Characteristics of DC Generators

Characteristics of DC Generators

There are three most important characteristics of a dc generator. They are

(i) No load saturation characteristics

(ii) Internal (or) total characteristics

(iii) External characteristics

(i) No load saturation characteristics (E₀ Vs I_ƒ)

It is also known as magnetic characteristic or open circuit characteristic. It shows the relation between the no load generated emf in armature (E₀) and the field current (L_ƒ) at at a given fixed speed. Its shape is practically the same for all generators.

(ii) Internal (or) Total characteristics (EVs I_a)

It gives the relation between the emf actually induced in the armature (E) and the armature current (I_a).

(iii) External characteristic (V Vs I)

It is referred as performance characteristic or voltage regulating curve. It gives the relation between the terminal voltage V and the load current I. This curve lie below the internal characteristic curve.

Separately Excited Generator

Figure 3.17 shows the separately excited dc generator. Assume the armature is drive at constant speed and the field excitation is adjusted to give rated voltage at no load.

The terminal voltage V = E_g - I_aR_a

I_a = I_L

The characteristics of a separately excited generator is shown in fig 3.18.

Shunt Generator

A dc shunt generator is a self excited generator.

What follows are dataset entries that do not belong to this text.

Relaxed structures: Na4Cd4P2BiSb

Shear strain was applied to Na4Cd4P2BiSb between [100] and [010]. The strain is the decrease of the right angle between them, in hundredths of a radian. Indices refer to the conventional cell of the ordered crystal (Pm). On the hexagonal axes of the simpler crystal in which Bi and Sb aren't told apart, [010] is of the type <11-20>. Only the atoms relaxed in the strained cells.

Na4Cd4P2BiSb (Pm), relaxed in BEEF-vdW (VASP):
{"group": "Pm", "cell": {"a": 8.351, "b": 4.852, "c": 8.398, "beta": 109.56}, "sites": [["Bi", "1b", 0.1502, 0.5, 0.8833], ["Cd", "1a", 0.2918, 0, 0.7584], ["Cd", "1a", 0.7581, 0, 0.2533], ["Cd", "1b", 0.2894, 0.5, 0.267], ["Cd", "1b", 0.7563, 0.5, 0.7512], ["Na", "1a", 0.5456, 0, 0.5153], ["Na", "1a", 0.9959, 0, 0.0027], ["Na", "1b", 0.5464, 0.5, 0.0158], ["Na", "1b", 0.9958, 0.5, 0.495], ["P", "1a", 0.6397, 0, 0.8801], ["P", "1b", 0.6392, 0.5, 0.3803], ["Sb", "1a", 0.1509, 0, 0.384]]}

Na4Cd4P2BiSb (Pm), +1.12% shear strain between [100] and [010], relaxed in PBEsol (VASP):
12
Lattice="-0.0265 -4.7232 0 8.1457 0.0456 0 -2.7306 -0.0153 7.7055" pbc="T T T"
Na 8.091 -4.665 0.009
Na 4.38 -2.331 0.121
Cd 5.459 -4.686 1.951
Cd 1.617 -2.362 2.061
P 4.163 -2.348 2.935
Sb 0.18 -0.002 2.955
Na 6.761 -2.313 3.835
Na 2.993 -4.703 3.957
Cd 4.088 -2.335 5.786
Cd 0.304 -0.008 5.845
Bi -1.2 -2.37 6.812
P 2.81 0.007 6.779

Na4Cd4P2BiSb (Pm), +1.12% shear strain between [100] and [010], relaxed in BEEF-vdW (VASP):
12
Lattice="-0.0271 -4.8518 0 8.3514 0.0469 -0.0068 -2.8059 -0.0157 7.9148" pbc="T T T"
Na 8.281 -4.799 0.012
Na 4.505 -2.396 0.122
Cd 5.595 -4.811 2
Cd 1.655 -2.423 2.112
P 4.257 -2.411 3.007
Sb 0.182 -0.002 3.038
Na 6.914 -2.382 3.911
Na 3.083 -4.831 4.075
Cd 4.195 -2.395 5.941
Cd 0.309 -0.005 6
Bi -1.237 -2.435 6.991
P 2.871 0.008 6.962

Na4Cd4P2BiSb (Pm), +1.12% shear strain between [100] and [010], relaxed in r2SCAN (VASP):
12
Lattice="-0.0266 -4.7563 0 8.1883 0.0459 -0.0024 -2.7471 -0.0154 7.753" pbc="T T T"
Na 8.144 -4.693 0.006
Na 4.399 -2.342 0.124
Cd 5.487 -4.718 1.958
Cd 1.621 -2.381 2.069
P 4.185 -2.369 2.952
Sb 0.176 -0.003 2.97
Na 6.796 -2.329 3.857
Na 3.036 0.013 3.988
Cd 4.107 -2.354 5.821
Cd 0.301 -0.006 5.879
Bi -1.211 -2.384 6.848
P 2.827 0.01 6.824

Na4Cd4P2BiSb (Pm), +2.25% shear strain between [100] and [010], relaxed in PBEsol (VASP):
12
Lattice="-0.0531 -4.7232 0 8.1457 0.0916 0 -2.7306 -0.0307 7.7055" pbc="T T T"
Na 8.065 -4.607 0.008
Na 4.366 -2.301 0.122
Cd 5.434 -4.649 1.95
Cd 1.604 -2.361 2.061
P 4.148 -2.335 2.936
Sb 0.18 -0.004 2.955
Na 6.748 -2.264 3.835
Na 2.966 -4.683 3.958
Cd 4.076 -2.308 5.785
Cd 0.304 -0.015 5.844
Bi -1.213 -2.379 6.812
P 2.809 0.015 6.781

Na4Cd4P2BiSb (Pm), +2.25% shear strain between [100] and [010], relaxed in BEEF-vdW (VASP):
12
Lattice="-0.0545 -4.8518 0 8.3514 0.0941 -0.0068 -2.8059 -0.0316 7.9148" pbc="T T T"
Na 8.252 -4.743 0.012
Na 4.491 -2.367 0.123
Cd 5.569 -4.77 1.999
Cd 1.642 -2.42 2.111
P 4.243 -2.398 3.009
Sb 0.183 -0.005 3.037
Na 6.901 -2.336 3.91
Na 3.054 -4.81 4.075
Cd 4.182 -2.363 5.94
Cd 0.309 -0.01 5.999
Bi -1.251 -2.444 6.991
P 2.87 0.014 6.963

Na4Cd4P2BiSb (Pm), +2.25% shear strain between [100] and [010], relaxed in r2SCAN (VASP):
12
Lattice="-0.0534 -4.7563 0 8.1883 0.0923 -0.0024 -2.7471 -0.0309 7.753" pbc="T T T"
Na 8.114 -4.645 0.006
Na 4.39 -2.313 0.124
Cd 5.461 -4.679 1.958
Cd 1.608 -2.377 2.069
P 4.171 -2.35 2.953
Sb 0.175 -0.003 2.97
Na 6.782 -2.277 3.861
Na 2.978 -4.715 3.986
Cd 4.096 -2.326 5.818
Cd 0.302 -0.018 5.879
P 2.826 0.017 6.822
Bi -1.223 -2.399 6.85

Na4Cd4P2BiSb (Pm), +3.38% shear strain between [100] and [010], relaxed in PBEsol (VASP):
12
Lattice="-0.0798 -4.7232 0 8.1457 0.1376 0 -2.7306 -0.0461 7.7055" pbc="T T T"
Na 8.038 -4.55 0.008
Na 4.353 -2.27 0.123
Cd 5.41 -4.612 1.948
Cd 1.591 -2.36 2.06
P 4.133 -2.321 2.938
Sb 0.18 -0.006 2.955
Na 6.734 -2.215 3.835
Na 2.94 -4.663 3.959
Cd 4.064 -2.281 5.784
Cd 0.304 -0.022 5.843
Bi -1.226 -2.388 6.811
P 2.807 0.022 6.783

Na4Cd4P2BiSb (Pm), +3.38% shear strain between [100] and [010], relaxed in BEEF-vdW (VASP):
12
Lattice="-0.0818 -4.8518 0.0001 8.3514 0.1414 -0.0068 -2.8059 -0.0474 7.9148" pbc="T T T"
Na 8.226 -4.662 0.005
Na 4.476 -2.34 0.126
Cd 5.546 -4.737 1.997
Cd 1.629 -2.424 2.112
P 4.228 -2.39 3.013
Sb 0.182 -0.015 3.035
Na 6.887 -2.297 3.912
Na 3.026 -4.794 4.075
Cd 4.17 -2.33 5.938
Cd 0.309 -0.008 5.999
Bi -1.264 -2.44 6.991
P 2.867 0.017 6.967

Na4Cd4P2BiSb (Pm), +3.38% shear strain between [100] and [010], relaxed in r2SCAN (VASP):
12
Lattice="-0.0802 -4.7563 0 8.1883 0.1386 -0.0024 -2.7471 -0.0465 7.753" pbc="T T T"
Na 8.087 -4.593 0.004
Na 4.375 -2.286 0.124
Cd 5.436 -4.643 1.956
Cd 1.595 -2.375 2.068
P 4.157 -2.331 2.954
Sb 0.176 -0.006 2.968
Na 6.772 -2.232 3.861
Na 2.955 -4.687 3.99
Cd 4.083 -2.295 5.816
Cd 0.299 -0.027 5.877
Bi -1.238 -2.411 6.85
P 2.823 0.024 6.825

Fig.3.19 shows the shunt generator with field resistance adjusted to a certain value by means of the regulating resistance, the desired no load voltage can be obtained.

The external characteristic of the generator can be obtained by a load test with total field resistance remaining fixed in the process fig.3.20 shows the external characteristic of dc shunt generator.

Predetermination of External Characteristic

The external characteristic of a shunt generator can be predetermined from OCC armature and field resistances without performing the load test. Assume the armature reaction voltage drop is negligible.

I_a = I_L + I_ƒ

 I_a ≈ I_L (shunt field current is neglected when compared to load current)

E_g = V + I_aR_a

Fig.3.21 shows the predetermination of external characteristic of de generator. For given I_aR_a is represented by a straight line parallel to the R_ƒ line. The intersection of this line with the OCC gives two solution points R and S for the induced emf. For these solution points the two terminal voltage values V₁ and V₂ can be read from the R_ƒ line corresponding points R' and S'. Maximum possible armature current corresponds to point Q at which a line parallel to the R_ƒ line is tangent to OCC. Corresponding to each solution point values of V and I_ƒ can be read and I_L = I_a + I_ƒ can be calculated. The short circuit point on the external characteristic corresponds to I_aR_a = V_r is the residual voltage.